Magritte “Les Liaisons Dangereuses” to hang @ LACMA

Visual arts

LES LIASONS DAGEREUSES
Just one incredible canvas of the approximately 47 works recently bequeathed to the Los Angeles County Museum of Art by collector A. Jerrold Perenchio is this incredible painting dating to 1935 by Belgian Surrealist artist, René Magritte.

Fundamental to the work of the Belgian Surrealist René Magritte is his play with pictorial reality, which is presented best in his most recognized image, La Trahison des images (Ceci n’est pas une pipe) (1929), already in LACMA’s collection. Joining it is another iconic example of Magritte’s illusionistic games, Les Liaisons dangereuses, from 1935.
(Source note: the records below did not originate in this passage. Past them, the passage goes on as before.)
{"formula": "Mo2Ta", "sg": "P63/mmc", "xc": "DFT-PBEsol", "cell volume per atom [A^3/atom]": 16.7}
{"formula": "barium carbide", "sg": "C2/m", "xc": "PET-OMAD-S (machine-learned potential)", "cell volume per atom [A^3/atom]": 22.8}
{"formula": "C14H8ClNO2", "sg": "P212121", "xc": "SCAN+rVV10", "remark": "doubtful: the cell isn't fully relaxed", "cell volume per atom [A^3/atom]": 10.1, "observed": "volume = 10.99 Å³/atom (294 K, diffraction)"}
{"formula": "InIr2Sc", "sg": "Fm-3m", "xc": "DFT-r2SCAN", "cell volume per atom [A^3/atom]": 16.6}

Task: estimate the PBEsol result for the (100) surface plane of tetragonal Cu4Ni4Pd (I4/mmm) (7.6 Å thin film).
Answer: surface energy 2.12 J/m²

Q: What does PBEsol give for the (110) surface plane of tetragonal RuNb2Ta2 (I4/mmm) (9.0 Å thin film)?
A: The mean density of states in a window of roughly ±0.2 eV centred on EF is 0.991 states/eV per atom.

Task: estimate the HSE06 result for a (10-10)-oriented film of SnAs (tin arsenide) (thickness t ≈ 10 Å).
Answer: calculated Eg 0.00 eV

Q: What does LDA give for the (010) surface plane of monoclinic CsHSe (P2_1/m) (11.1 Å thin film) (remark: doubtful: it includes the strain energy of another functional's geometry)?
A: The surface energy is 0.21 J/m².

Q: What does PBEsol give for the (110) surface plane of orthorhombic NiRhMo2 (Pmmm) (8.8 Å thin film)?
A: The surface energy is 2.69 J/m².

Q: What does r2SCAN give for the (110) surface of RuRhAlSi (F-43m) (6.2 Å film)?
A: The average nearest-neighbor distance is 2.495 Å, the vertical distance between the film's topmost and bottommost nuclei is 4.478 Å and the minimum distance between any two atoms is 2.466 Å.

Task: estimate the r2SCAN+rVV10 result for orthorhombic NiMo2W3 (Amm2).
Answer: calculated Eg 0.00 eV

Q: What does LDA give for the (111) surface plane of cubic ReRb2I6 (Fm-3m) (6.5 Å thin film) (remark: not the ground state)?
A: The VBM depth below vacuum is 5.52 eV.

{"formula": "molybdenum manganese boride Mo2MnB2", "sg": "P4/mbm, #127", "case": "(2 2 1)-oriented surface", "xc": "DFT (r2SCAN)", "WF [eV]": 4.45}
{"formula": "scandium hafnium silicide ScHfSi2", "sg": "P2_1/m, #11", "case": "(0 0 1)-oriented surface", "xc": "DFT (r2SCAN)", "WF [eV]": 3.56}
{"formula": "Fe-Pt compound Fe4Pt", "sg": "I4/mmm, #139", "case": "(1 1 8)-oriented surface", "xc": "DFT (r2SCAN)", "WF [eV]": 4.13}
{"formula": "Mg-Ni compound Mg2Ni7", "sg": "C2/m, #12", "case": "(1 3 0)-oriented surface", "xc": "DFT (PBEsol)", "WF [eV]": 4.44}
{"formula": "Ir-Hf-In compound Ir2HfIn", "sg": "I4/mmm, #139", "case": "(1 1 0)-oriented surface", "xc": "DFT (r2SCAN)", "WF [eV]": 4.12}
{"formula": "yttrium cobalt telluride Y12Co6Te", "sg": "Im-3, #204", "case": "(1 0 0)-oriented surface", "xc": "DFT (r2SCAN)", "WF [eV]": 3.07}
{"formula": "Zr-Bi compound Zr8Bi", "sg": "Cmcm, #63", "case": "(0 4 1)-oriented surface", "xc": "DFT (r2SCAN)", "WF [eV]": 3.44}
{"formula": "SnV2O6", "sg": "P-31m", "case": "(10-11) surface", "xc": "DFT (r2SCAN)", "WF [eV]": 5.26}
{"formula": "Fe-Co compound Fe2Co5", "sg": "C2/m, #12", "case": "(1 1 2)-oriented surface", "xc": "DFT (r2SCAN)", "WF [eV]": 4.88}
{"formula": "Ti6MnRu5", "sg": "Immm", "case": "(100) surface, no spin", "xc": "DFT (r2SCAN)", "WF [eV]": 4.52}
{"formula": "Ba4AsS2", "sg": "Cmcm, #63", "case": "(0 0 1)-oriented surface", "xc": "DFT (r2SCAN)", "WF [eV]": 2.51}
{"formula": "Hf-V-Tc compound HfVTc", "sg": "Imma, #74", "case": "(1 0 0)-oriented surface", "xc": "DFT (r2SCAN)", "WF [eV]": 3.92}
{"formula": "antiperovskite Sc3InN", "sg": "Pm-3m, #221", "case": "(2 1 0)-oriented surface", "xc": "DFT (r2SCAN)", "WF [eV]": 3.33}
{"formula": "Ti-Nb-Tl compound Ti2NbTl", "sg": "Cmcm, #63", "case": "(1 1 0)-oriented surface", "xc": "DFT (r2SCAN)", "WF [eV]": 4.18}
{"formula": "orthorhombic Ni3Sb", "case": "(1 1 0)-oriented surface, spin polarization neglected", "xc": "DFT (PBEsol)", "WF [eV]": 4.46}
{"formula": "platinum indium silicide Pt5InSi", "sg": "P4/mmm, #123", "case": "(1 1 1)-oriented surface", "xc": "DFT (PBEsol)", "WF [eV]": 5.01}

During the 1930s Magritte established his highly finished stylistic approach, secured his role as a leading Surrealist, and mastered the deadpan realism that made him a forerunner to Pop art. In this image of a nude woman, the ingenious visual arrangement simultaneously prevents and promotes sexual enticement. The incongruity of the flawless figure, however fastidiously rendered, reminds us of the construct of painting. This back and forth, found literally in the figure’s position and metaphorically in the real and imaginary nature of the image, lies at the heart of Magritte’s painting.

The addition of this work along with Stimulation Objective no. 3 (1939), where the rock, lion, and barrel, imposed with miniature versions of themselves in a beautifully painted landscape two important paintings to the museum’s collection provides LACMA with the most significant grouping of the artist’s work on the West Coast.